• _WORK REQUIRED_:
In the bug story below, what does Andy place on top of the cup to keep the insect from escaping?

Um YEAH! Okay, I love my husband very much.  He is a great provider, wonderful father and he make me laugh all the time.  But here's the thing about my husband and bugs,  he is a bit of do I put this delicately?  Well, he's a pussy when it comes to bugs.  Always has been.  He hates how they squish when you kill them.  He will kill a fly, no problem, but crawling bugs and spiders.  Forget it.  I don't need him for the flys though, because we have a cat who doesn't let a fly live more than five minutes in our house.  For the most part I don't kill spiders, but pick them up in  tissue and let them free outside.  Unless they're really big, then they might be goners.  Other crawling bugs I usually squish, but yeah, it's the mommy show when it comes to bug wrangling/killing in this house.  However this was one bug I was not touching.  I carried and birthed three kids.  He could trap one weird giant green bug.  I felt that was fair.

"Yes,  you're doing this," I told him.

"But my back...if I step on the couch wrong or something what if my back  goes out?" He was trying to make excuses and I wasn't buying.

"You'll be fine! Now man up and get the damn bug!" I encouraged.

So he reluctantly stood on the couch and put the cup over the strange insect.  It immediately did what we wanted and crawled inside the cup.  Andy took a magazine and placed it on top so he couldn't escape, or fly if he could.  Then we looked at it for a few minutes trying to figure out what kind of bug it was.  Neither of us knew.  It was some weird hybrid praying mantis, grasshopper looking thing.  Andy took it outside and let him free in the front yard to go live again and invade a neighbors house perhaps.  

The next morning I was getting the girls ready for swim lessons.  My in-laws were here and I was telling them our creepy bug story from the night before.  The girls were listening while I was describing the bug and Georgia all of a sudden piped up with,

"Oh!  That's a leaf bug!"

• _DATA RECORDS_:
Relaxed structures from a DFT study of a vacancy of O at the 180° domain wall on (100) in polar orthorhombic (Pca21) HfO2

They can include metastable forms and reference structures, such as a clean host or a free molecule. Learned potentials proposed many of the starting structures, and made any amorphous part.

The defect with the wall at one place (Hf64O127, charge +2), relaxed in r2SCAN+rVV10:
191
Lattice="5.0433 5.0175 0 -5.0433 5.0175 0 -0.0796 -0.0986 41.7542" pbc="T T T"
Hf 0.084 4.926 0.162
Hf 0.085 9.943 0.162
O -2.802 5.776 0.607
O 2.241 5.776 0.607
O -1.256 3.407 1.257
O -1.256 8.424 1.257
O 1.265 3.593 1.363
O 1.265 8.611 1.363
O -0.486 0.787 1.949
O -0.486 5.805 1.948
Hf -2.421 4.893 2.422
Hf 2.623 4.893 2.422
Hf 0.05 2.569 2.761
Hf 0.05 7.586 2.761
O -3.102 6.627 3.249
O 1.941 6.627 3.249
O -1.191 3.946 3.853
O 3.853 3.947 3.853
O -3.719 3.935 3.985
O 1.324 3.935 3.985
O -0.616 1.596 4.536
O -0.616 6.613 4.536
Hf -2.46 2.569 5.018
Hf 2.583 2.57 5.018
Hf 0.06 4.897 5.365
Hf 0.06 9.914 5.365
O -3.149 5.886 5.898
O 1.894 5.885 5.897
O -1.209 3.537 6.449
O -1.209 8.554 6.45
O 1.315 3.533 6.607
O 1.315 8.551 6.608
O -0.631 0.866 7.155
O -0.631 5.883 7.155
Hf -2.47 4.916 7.627
Hf 2.573 4.916 7.628
Hf 0.043 2.582 7.97
Hf 0.043 7.599 7.971
O -3.166 6.614 8.529
O 1.879 6.615 8.527
O -1.22 3.949 9.063
O 3.824 3.95 9.063
O -3.742 3.959 9.227
O 1.301 3.959 9.225
O -0.648 1.61 9.777
O -0.648 6.626 9.776
Hf -2.483 2.583 10.236
Hf 2.559 2.583 10.236
Hf 0.031 4.913 10.579
Hf 0.033 9.933 10.579
O -3.183 5.911 11.156
O 1.858 5.908 11.15
O -1.234 3.562 11.682
O -1.234 8.581 11.68
O 1.289 3.541 11.845
O 1.29 8.565 11.846
O -0.66 0.886 12.405
O -0.661 5.907 12.402
Hf -2.497 4.932 12.849
Hf 2.544 4.935 12.845
Hf 0.019 2.6 13.195
Hf 0.02 7.624 13.187
O -3.199 6.617 13.798
O 1.85 6.633 13.773
O -1.245 3.956 14.294
O 3.798 3.962 14.296
O 1.276 3.988 14.444
O -3.769 3.991 14.469
O -0.674 6.646 15.034
O -0.669 1.625 15.063
Hf -2.513 2.59 15.462
Hf 2.546 2.61 15.451
Hf 0.01 4.938 15.786
Hf 0.013 9.936 15.823
O 1.807 5.936 16.409
O -3.238 5.97 16.493
O -1.252 3.599 16.902
O -1.238 8.61 16.904
O 1.301 3.564 17
O 1.294 8.573 17.042
O -0.734 5.869 17.727
O -0.656 0.88 17.794
Hf -2.558 4.902 18.1
Hf 2.529 4.944 18.114
Hf 0.09 2.668 18.296
Hf 0.055 7.588 18.4
O 1.935 6.676 18.961
O -3.381 6.572 19.189
O 3.722 3.803 19.503
O -1.274 3.592 19.591
O -3.817 4.046 19.622
O 1.19 4.093 19.57
O -0.255 6.758 20.302
Hf -2.65 2.55 20.745
Hf -2.433 7.526 20.735
Hf -0.132 4.843 21.034
Hf -0.061 9.73 21.096
O 3.261 5.86 21.308
O -2.118 5.662 21.464
O 1.249 3.372 22.048
O -1.294 3.504 22.238
O 1.196 8.41 22.166
O -1.276 8.552 22.251
O 0.599 0.815 22.646
O 0.685 5.815 22.664
Hf -2.592 4.823 23.346
Hf 2.448 4.823 23.328
Hf -0.049 2.498 23.642
Hf -0.038 7.49 23.713
O -1.877 6.54 24.086
O 3.14 6.539 24.071
O -3.856 3.884 24.701
O 1.204 3.888 24.66
O -1.315 3.848 24.837
O 3.721 3.849 24.838
O 0.645 1.498 25.319
O 0.655 6.505 25.347
Hf -2.573 2.511 25.948
Hf 2.456 2.506 25.942
Hf -0.071 4.828 26.293
Hf -0.067 9.856 26.288
O -1.9 5.812 26.726
O 3.146 5.815 26.729
O 1.188 3.454 27.281
O 1.191 8.469 27.291
O -1.331 3.475 27.456
O -1.333 8.493 27.453
O 0.622 0.812 27.971
O 0.616 5.822 27.977
Hf -2.597 4.837 28.558
Hf 2.448 4.836 28.556
Hf -0.081 2.499 28.902
Hf -0.081 7.519 28.898
O 3.127 6.549 29.357
O -1.918 6.551 29.356
O -3.869 3.889 29.906
O 1.175 3.887 29.903
O -1.345 3.875 30.072
O 3.699 3.876 30.071
O 0.605 1.526 30.602
O 0.605 6.545 30.602
Hf -2.613 2.522 31.169
Hf 2.432 2.523 31.168
Hf -0.097 4.854 31.509
Hf -0.097 9.87 31.51
O -1.931 5.828 31.978
O 3.112 5.828 31.979
O 1.161 3.48 32.525
O 1.161 8.497 32.526
O -1.362 3.487 32.69
O -1.361 8.504 32.69
O 0.584 0.822 33.226
O 0.584 5.84 33.226
Hf -2.625 4.856 33.776
Hf 2.418 4.856 33.776
Hf -0.111 2.522 34.118
Hf -0.111 7.539 34.119
O -1.95 6.571 34.599
O 3.093 6.571 34.599
O -3.897 3.903 35.145
O 1.146 3.903 35.144
O -1.373 3.901 35.303
O 3.67 3.901 35.303
O 0.567 1.552 35.856
O 0.567 6.569 35.856
Hf -2.642 2.54 36.381
Hf 2.401 2.54 36.381
Hf -0.122 4.867 36.728
Hf -0.122 9.885 36.728
O -1.965 5.842 37.217
O 3.078 5.842 37.217
O 1.136 3.503 37.767
O 1.136 8.52 37.767
O -1.393 3.491 37.899
O -1.393 8.508 37.899
O 0.52 0.81 38.504
O 0.52 5.827 38.504
Hf -2.633 4.869 38.984
Hf 2.41 4.869 38.984
Hf -0.162 2.544 39.324
Hf -0.162 7.562 39.324
O -2.095 6.649 39.804
O 2.949 6.649 39.804
O -3.85 3.845 40.388
O 1.194 3.845 40.388
O -1.329 4.029 40.495
O 3.715 4.029 40.495
O 0.224 1.662 41.145
O 0.224 6.679 41.145
Hf -2.668 2.512 41.584
Hf 2.375 2.512 41.584

The defect with the wall at one place (Hf64O127, charge +2), relaxed in r2SCAN+rVV10:
191
Lattice="5.0433 5.0175 0 -5.0433 5.0175 0 -0.0796 -0.0986 41.7542" pbc="T T T"
Hf -4.947 4.928 0.181
Hf 0.096 4.928 0.181
O -2.804 5.773 0.619
O 2.24 5.773 0.619
O -1.246 3.401 1.264
O -1.246 8.418 1.264
O 1.273 3.587 1.374
O 1.273 8.605 1.374
O -0.484 0.781 1.956
O -0.484 5.798 1.956
Hf -2.412 4.879 2.442
Hf 2.631 4.879 2.442
Hf 0.059 2.557 2.782
Hf 0.059 7.574 2.782
O -3.096 6.611 3.256
O 1.947 6.611 3.256
O -1.182 3.927 3.863
O 3.862 3.927 3.863
O -3.708 3.914 3.995
O 1.335 3.914 3.995
O -0.606 1.572 4.543
O -0.606 6.589 4.543
Hf -2.451 2.543 5.038
Hf -2.451 7.56 5.038
Hf 0.07 4.873 5.386
Hf 0.07 9.89 5.386
O -3.135 5.854 5.907
O 1.908 5.854 5.906
O -1.195 3.501 6.459
O -1.195 8.519 6.458
O 1.326 3.501 6.617
O 1.326 8.519 6.617
O -0.62 0.83 7.163
O -0.62 5.848 7.163
Hf -2.457 4.873 7.648
Hf 2.587 4.873 7.648
Hf 0.058 2.542 7.991
Hf 0.058 7.56 7.991
O -3.153 6.571 8.536
O 1.89 6.571 8.535
O -1.206 3.903 9.074
O 3.837 3.903 9.074
O -3.726 3.91 9.238
O 1.317 3.91 9.238
O -0.633 1.558 9.784
O -0.633 6.576 9.784
Hf -2.469 2.529 10.258
Hf -2.469 7.547 10.258
Hf 0.047 4.863 10.6
Hf 0.047 9.88 10.6
O 1.879 5.849 11.161
O -3.166 5.851 11.162
O -1.217 3.499 11.692
O -1.217 8.517 11.692
O 1.305 3.487 11.859
O 1.304 8.505 11.858
O -0.645 0.822 12.408
O -0.646 5.84 12.408
Hf -2.48 4.866 12.868
Hf 2.564 4.866 12.868
Hf 0.036 2.533 13.21
Hf 0.035 7.553 13.211
O -3.179 6.556 13.789
O 1.864 6.56 13.783
O -1.23 3.887 14.312
O 3.814 3.888 14.312
O -3.75 3.91 14.478
O 1.293 3.904 14.478
O -0.654 1.549 15.039
O -0.655 6.562 15.039
Hf -2.493 2.518 15.477
Hf -2.492 7.537 15.481
Hf 0.026 4.845 15.821
Hf 0.025 9.871 15.826
O 1.856 5.837 16.406
O -3.19 5.851 16.431
O -1.239 3.493 16.929
O -1.24 8.518 16.924
O 1.284 3.463 17.095
O 1.278 8.483 17.078
O -0.661 0.805 17.703
O -0.661 5.826 17.687
Hf -2.491 4.844 18.093
Hf 2.535 4.864 18.093
Hf 0.019 7.546 18.416
Hf 0.026 2.534 18.454
O 1.809 6.555 19.03
O -3.204 6.507 19.118
O 3.786 3.833 19.534
O -1.228 3.865 19.536
O -3.752 3.903 19.644
O 1.301 3.89 19.659
O -0.599 1.593 20.411
O -0.73 6.597 20.456
Hf -2.48 2.525 20.728
Hf 2.478 2.526 20.752
Hf 0.037 9.793 20.936
Hf 0.14 4.901 21.031
O 2.118 5.723 21.453
O -3.44 5.88 21.846
O 1.225 3.365 22.243
O -1.312 3.767 22.155
O 1.211 8.349 22.195
O 3.772 3.825 22.252
O 0.24 5.697 22.985
Hf -2.573 4.854 23.387
Hf 2.321 4.935 23.36
Hf -0.088 2.738 23.715
Hf -0.112 7.574 23.663
O 3.213 6.633 23.931
O -1.996 6.665 24.052
O -3.854 3.987 24.691
O 1.176 3.989 24.807
O -1.313 3.909 24.877
O 3.7 3.909 24.866
O 0.628 1.522 25.175
O 0.655 6.636 25.377
Hf 2.447 2.586 25.944
Hf -2.612 2.588 25.977
Hf -0.057 4.944 26.342
Hf -0.083 9.923 26.272
O -1.904 5.887 26.72
O 3.134 5.895 26.699
O 1.181 3.513 27.318
O 1.187 8.552 27.3
O -1.339 3.561 27.471
O -1.331 8.574 27.461
O 0.619 0.903 27.93
O 0.636 5.907 27.998
Hf -2.605 4.912 28.569
Hf 2.454 4.893 28.578
Hf -0.081 2.575 28.914
Hf -0.085 7.598 28.922
O -1.916 6.621 29.357
O 3.13 6.611 29.355
O -3.871 3.961 29.911
O 1.178 3.959 29.921
O -1.347 3.939 30.079
O 3.699 3.938 30.083
O 0.61 1.581 30.595
O 0.6 6.612 30.612
Hf -2.609 2.579 31.183
Hf 2.434 2.577 31.188
Hf -0.094 4.912 31.527
Hf 4.95 4.914 31.531
O -1.931 5.88 31.984
O 3.114 5.883 31.983
O 1.163 3.527 32.535
O 1.165 8.547 32.533
O -1.356 3.539 32.697
O -1.356 8.557 32.698
O 0.591 0.873 33.23
O 0.59 5.888 33.233
Hf -2.62 4.896 33.795
Hf 2.421 4.897 33.795
Hf -0.108 2.567 34.138
Hf -0.108 7.582 34.138
O -1.945 6.612 34.604
O 3.098 6.611 34.604
O -3.891 3.941 35.153
O 1.152 3.941 35.154
O -1.369 3.937 35.312
O 3.674 3.937 35.312
O 0.571 1.584 35.86
O 0.57 6.602 35.861
Hf -2.636 2.569 36.4
Hf 2.408 2.569 36.4
Hf -0.115 4.899 36.748
Hf 4.928 4.899 36.748
O -1.961 5.867 37.224
O 3.082 5.867 37.224
O 1.142 3.524 37.775
O 1.142 8.542 37.775
O -1.384 3.514 37.907
O -1.384 8.532 37.907
O 0.529 0.831 38.511
O 0.529 5.848 38.512
Hf -2.626 4.882 39.004
Hf 2.418 4.882 39.004
Hf -0.157 2.561 39.343
Hf -0.157 7.579 39.343
O -2.087 6.662 39.812
O 2.956 6.662 39.812
O -3.838 3.85 40.396
O 1.205 3.85 40.397
O -1.319 4.042 40.504
O 3.725 4.042 40.504
O 0.23 1.664 41.151
O 0.23 6.682 41.151
Hf -2.663 2.51 41.604
Hf 2.381 2.51 41.604

The defect with the wall at one place (Hf64O127, charge +2), relaxed in r2SCAN+rVV10:
191
Lattice="5.0433 5.0175 0 -5.0433 5.0175 0 -0.0796 -0.0986 41.7542" pbc="T T T"
Hf -4.941 4.933 0.159
Hf 0.102 4.933 0.159
O -2.783 5.785 0.608
O 2.26 5.785 0.608
O -1.231 3.41 1.254
O -1.231 8.428 1.254
O 1.289 3.599 1.361
O 1.289 8.617 1.361
O -0.461 0.792 1.948
O -0.461 5.809 1.948
Hf -2.39 4.893 2.42
Hf 2.654 4.893 2.42
Hf 0.083 2.57 2.76
Hf 0.083 7.587 2.76
O -3.068 6.627 3.249
O 1.976 6.627 3.249
O -1.152 3.945 3.85
O 3.892 3.946 3.85
O -3.678 3.933 3.982
O 1.365 3.933 3.981
O -0.572 1.592 4.535
O -0.573 6.61 4.535
Hf -2.415 2.565 5.015
Hf -2.415 7.582 5.015
Hf -4.935 4.893 5.363
Hf 0.109 4.893 5.362
O -3.095 5.877 5.898
O 1.948 5.877 5.897
O -1.153 3.526 6.446
O -1.153 8.543 6.447
O 1.371 3.524 6.601
O 1.371 8.543 6.603
O -0.572 0.855 7.154
O -0.572 5.873 7.154
Hf -2.408 4.901 7.625
Hf 2.635 4.901 7.624
Hf 0.109 2.569 7.966
Hf 0.109 7.586 7.968
O -3.097 6.6 8.527
O 1.947 6.601 8.525
O -1.148 3.934 9.058
O 3.895 3.936 9.062
O -3.668 3.942 9.223
O 1.375 3.943 9.218
O -0.571 1.592 9.774
O -0.572 6.61 9.774
Hf -2.405 2.564 10.232
Hf -2.407 7.582 10.232
Hf -4.93 4.899 10.576
Hf 0.113 4.897 10.574
O 1.946 5.885 11.149
O -3.097 5.888 11.152
O -1.144 3.537 11.672
O -1.146 8.554 11.683
O 1.378 3.518 11.834
O 1.38 8.544 11.843
O -0.569 0.857 12.401
O -0.567 5.882 12.397
Hf -2.4 4.903 12.842
Hf 2.637 4.906 12.842
Hf 0.117 2.57 13.185
Hf 0.116 7.6 13.184
O -3.095 6.589 13.786
O 1.948 6.604 13.772
O -1.141 3.925 14.277
O 3.899 3.94 14.313
O 1.384 3.951 14.43
O -3.667 3.954 14.478
O -0.572 6.624 15.014
O -0.55 1.589 15.053
Hf -2.396 7.583 15.441
Hf -2.402 2.561 15.461
Hf -4.923 4.881 15.833
Hf 0.121 4.918 15.763
O 1.943 5.904 16.401
O -3.115 5.909 16.465
O -1.135 3.566 16.863
O 1.414 3.552 16.986
O -1.132 8.538 16.951
O 1.395 8.538 17.097
O -0.597 0.864 17.741
O -0.568 5.829 17.654
Hf -2.393 4.865 18.11
Hf 2.628 4.919 18.107
Hf 0.208 2.613 18.251
Hf 0.108 7.567 18.436
O 1.945 6.571 19.045
O -3.258 6.51 19.064
O -1.12 3.545 19.551
O 1.358 3.906 19.615
O 3.897 3.966 19.597
O -3.668 3.898 19.695
O -0.679 6.522 20.177
Hf -2.469 7.536 20.739
Hf -2.558 2.56 20.815
Hf 0.067 4.838 21.058
Hf 0.113 9.716 21.165
O -3.177 5.824 21.597
O 1.867 5.818 21.556
O -1.232 3.509 22.103
O 1.307 3.477 22.231
O -1.2 8.464 22.178
O 1.285 8.484 22.276
O -0.704 0.954 22.531
O -0.591 5.808 22.83
Hf 2.549 4.845 23.354
Hf -2.437 4.886 23.397
Hf 0.055 2.541 23.696
Hf 0.04 7.505 23.769
O -3.114 6.615 24.143
O 1.933 6.598 24.142
O -1.204 3.88 24.734
O 3.83 3.913 24.72
O -3.735 3.919 24.832
O 1.295 3.927 24.82
O -0.525 1.556 25.408
O -0.538 6.609 25.512
Hf -2.47 2.523 25.974
Hf 2.558 2.535 25.988
Hf -4.948 4.837 26.308
Hf 0.103 4.836 26.323
O -2.853 5.703 26.648
O 2.206 5.695 26.649
O 1.206 3.29 27.395
O -1.305 3.614 27.384
O 1.212 8.306 27.394
O -1.309 8.633 27.389
O 0.189 0.702 28.123
O 0.215 5.709 28.14
Hf -2.686 4.856 28.578
Hf 2.365 4.862 28.585
Hf -0.146 2.535 28.921
Hf -0.143 7.55 28.914
O -2.102 6.641 29.277
O 2.94 6.647 29.285
O -3.92 3.954 29.955
O 1.127 3.951 29.959
O -1.398 3.901 30.059
O 3.647 3.898 30.061
O 0.501 1.598 30.638
O 0.498 6.62 30.641
Hf -2.676 2.561 31.172
Hf 2.37 2.559 31.17
Hf -0.145 4.883 31.514
Hf 4.897 4.881 31.515
O -2.003 5.846 31.949
O 3.04 5.847 31.949
O 1.119 3.503 32.547
O 1.118 8.522 32.548
O -1.403 3.516 32.684
O -1.403 8.533 32.684
O 0.532 0.841 33.233
O 0.532 5.858 33.233
Hf -2.663 4.883 33.775
Hf 2.38 4.882 33.775
Hf -0.142 2.552 34.12
Hf -0.142 7.57 34.121
O -1.986 6.6 34.587
O 3.057 6.6 34.587
O -3.92 3.93 35.152
O 1.123 3.93 35.153
O -1.397 3.928 35.3
O 3.646 3.927 35.3
O 0.541 1.579 35.855
O 0.541 6.596 35.855
Hf -2.659 2.559 36.38
Hf 2.384 2.559 36.38
Hf -0.134 4.886 36.728
Hf 4.909 4.887 36.727
O -1.979 5.86 37.211
O 3.064 5.86 37.211
O 1.129 3.519 37.769
O 1.129 8.537 37.769
O -1.398 3.506 37.896
O -1.398 8.524 37.897
O 0.517 0.824 38.501
O 0.517 5.841 38.501
Hf -2.633 4.883 38.982
Hf 2.41 4.883 38.982
Hf -0.159 2.56 39.323
Hf -0.159 7.577 39.322
O -2.088 6.66 39.8
O 2.955 6.66 39.8
O -3.838 3.854 40.388
O 1.205 3.854 40.388
O -1.319 4.041 40.493
O 3.724 4.041 40.493
O 0.235 1.669 41.14
O 0.235 6.686 41.14
Hf -2.651 2.52 41.582
Hf 2.392 2.52 41.582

• _SOLUTION FOR THIS PROBLEM_:
A magazine.